Baltimore County Community College received a $25,000 grant from Civic Ventures, with support from the MetLife Foundation, to develop its “Prime 50+ Transition Program.” The program, an executive outplacement model, is designed to help African-American women over the age of 50 develop individual plans to transition into encore careers in public school education, health care and social services.
Calhoun Community College (Ala.) has been awarded a $1.5 million grant from the U.S. Department of Education to fund the college’s Upward Bound project. The four-year grant begins this year and will be funded in the amount of $390,000 per year through Aug. 31, 2011.
Clark College’s Corporate Education (Wash.) unit has been awarded more than $244,000 in job skills program grants to provide customized training for eight Clark County businesses during the 2007-08 fiscal year.
The CUNY Catch Program at Bronx Community College received a $230,000 grant from the Robin Hood Foundation to implement the “Making the Grade College Success Program,” which will provide extra support to CUNY Catch students who obtain their GED and then transition into BCC for their associate degree studies.

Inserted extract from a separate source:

wurtzite ZnO (space group P63mc), Cl on O's site next to Na on Zn's site | r2SCAN | lowest energy found relative to the nearest pair (charge 0, 3.23 Å apart): 0.14 eV | lowest energy found relative to the nearest pair (charge 0, 3.79 Å apart): 0.27 eV | lowest energy found relative to the nearest pair (charge 0, 4.57 Å apart): 0.33 eV
monoclinic HfO2, nearest-neighbor Ca_{Hf}–Lu_{Hf} pair | r2SCAN | lowest energy found relative to the nearest pair (charge -3, 4.54 Å apart): -0.12 eV
C (space group Fd-3m, #227), nearest-neighbor P_{C}–Si_{C} pair | r2SCAN | lowest energy found relative to the nearest pair (charge +1, 2.52 Å apart): -2.00 eV | lowest energy found relative to the nearest pair (charge +1, 2.95 Å apart): -1.97 eV | lowest energy found relative to the nearest pair (charge +1, 3.56 Å apart): -1.88 eV
hexagonal GaN, nearest-neighbor O_{N}–V_{N} pair | r2SCAN | lowest energy found relative to the nearest pair (charge +4, 4.5 Å apart): -0.39 eV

Educational Testing service has been awarded a $200,000 grant from the William and Flora Hewlett Foundation to study supplementary education. The two-year grant will partially fund a study group that will identify the connections between learning and teaching in school and out of school. The research will be conducted in collaboration with The College Board and Teachers College of Columbia University and with support from the W.T. Grant Foundation.
The Hispanic Heritage Foundation received a $100,000 grant from the Staples Foundation for Learning, a private foundation created by Staples Inc. This year, SFFL’s support will fund the launch of the Hispanic Heritage Teacher Award, an award that acknowledges influential teachers who have a positive impact on Latino youth and within Latino communities across the country.
Johnson C. Smith University (N.C.) received $500,000 from BB&T Corp. to endow the teaching of capitalism and free markets at the university.
The School of Nursing at the University of Alabama at Birmingham has received a $1 million gift from the UAB Health System to help create a 24- to 36-month master’s degree program in the field. The new program is designed to train 45 new nurses each year to help alleviate a nursing shortage in the state.
The University of the Arts’ (Pa.) endowment has received a $25 million gift from philanthropist Dorrance H. Hamilton, the granddaughter of Campbell’s Soup founder John T. Dorrance. The gift is the second such donation from Hamilton to the college since November.